You continue to restrict student opportunities by moving programs to one school. If you look at 2013 numbers, approximately 18% of all CCC students attend Truman. That means, for 18% of our students, Truman is a good option because of location. Child development is currently offered at six of the seven City Colleges. Next year, those 82% of our students who attend another City Colleges will have to travel to Truman to complete their certification. 82% don’t matter, NO SCHOOL FOR YOU.

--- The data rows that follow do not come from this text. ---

DFT results

| Crystal | Symmetry | Case | Functional | Remark | Result |
|---|---|---|---|---|---|
| ClFTi | No. 194 | - | LDA | - | density of states within about 0.2 eV of the Fermi energy 0.753 states/eV per atom; spin polarization around the Fermi energy 46.97 %; largest on-site spin moment 0.460 Bohr magnetons |
| FePtNi | P3m1 | (11-20) surface, 4.0 Å film | PBE | - | density of states within about 0.2 eV of the Fermi energy 1.127 states/eV per atom; spin polarization around the Fermi energy -60.99 %; largest on-site spin moment 3.002 Bohr magnetons |
| C₂MoW(100) surface | No. 44 | 5.8 Å film | PBE | - | density of states within about 0.2 eV of the Fermi energy 0.585 states/eV per atom |
| sudovikovite (PtSe₂) | - | 2D sheet, 4 layers | rev-vdW-DF2 | doubtful | density of states within about 0.2 eV of the Fermi energy 0.166 states/eV per atom |
| Ti₂Zr(101̄0) surface | No. 191 | 16.1 Å film | WC | - | density of states within about 0.2 eV of the Fermi energy 1.343 states/eV per atom |
| Bi2Te3-type In₂Te₃ | - | 2D sheet, 1 layer | PBE+D3(BJ) | - | density of states within about 0.2 eV of the Fermi energy 0.396 states/eV per atom |
| MnSb₄ | - | thin film exposing the (110) face, about 8 Å thick | LDA (VWN) | - | density of states within about 0.2 eV of the Fermi energy 0.595 states/eV per atom; spin polarization around the Fermi energy 4.32 %; largest on-site spin moment 3.317 Bohr magnetons |
| PdSn₄(001) surface | No. 68 | 9.6 Å film | r²SCAN | - | density of states within about 0.2 eV of the Fermi energy 0.443 states/eV per atom |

City Colleges has done a lot right for Chicago, but this restricting access is a hard blow for our most vulnerable populace. The long term consequences could be very harrowing. The administrators must be seeing a future rosy with increased graduation rates. But for the thousands who are negatively impacted by these changes, what must they see? Every tuition increase, every program being moved, every path being restricted means that for these citizens, City Colleges has become another system rigged against them, another way to restrict their economic movement, another way to keep them in a prison of ignorance, low paying jobs and potentially unsafe neighborhoods. “No school for you” might sound funny but there is nothing funny about what it means to the tens of thousands impacted by current CCC policy. I hope the Board, Chancellor and the other decision makers on Jackson understand exactly what the consequences are of the decisions they are making as they add more barriers to education.
One thought on “NO SCHOOL FOR YOU!”
Well said Speechfromtheblock! I keep thinking about how each of these decisions is another nail in the coffin of our students’ educations. The administration makes policies for students who are figments of their imaginations, rather than the actual real human beings who have been sitting in our classes and programs for years and years.
I have a student this semester who is finishing her AAS degree. She started in 1989. You cannot imagine how proud she is that she will actually complete it and have a college degree on her wall. She has spent 30 years as a public school substitute, raised her own children and helped raise her grandchildren. Each semester, she registered for one class because that is all her adult life could handle. In this new CCC culture, she never could have accomplished her life goal. How sad is that?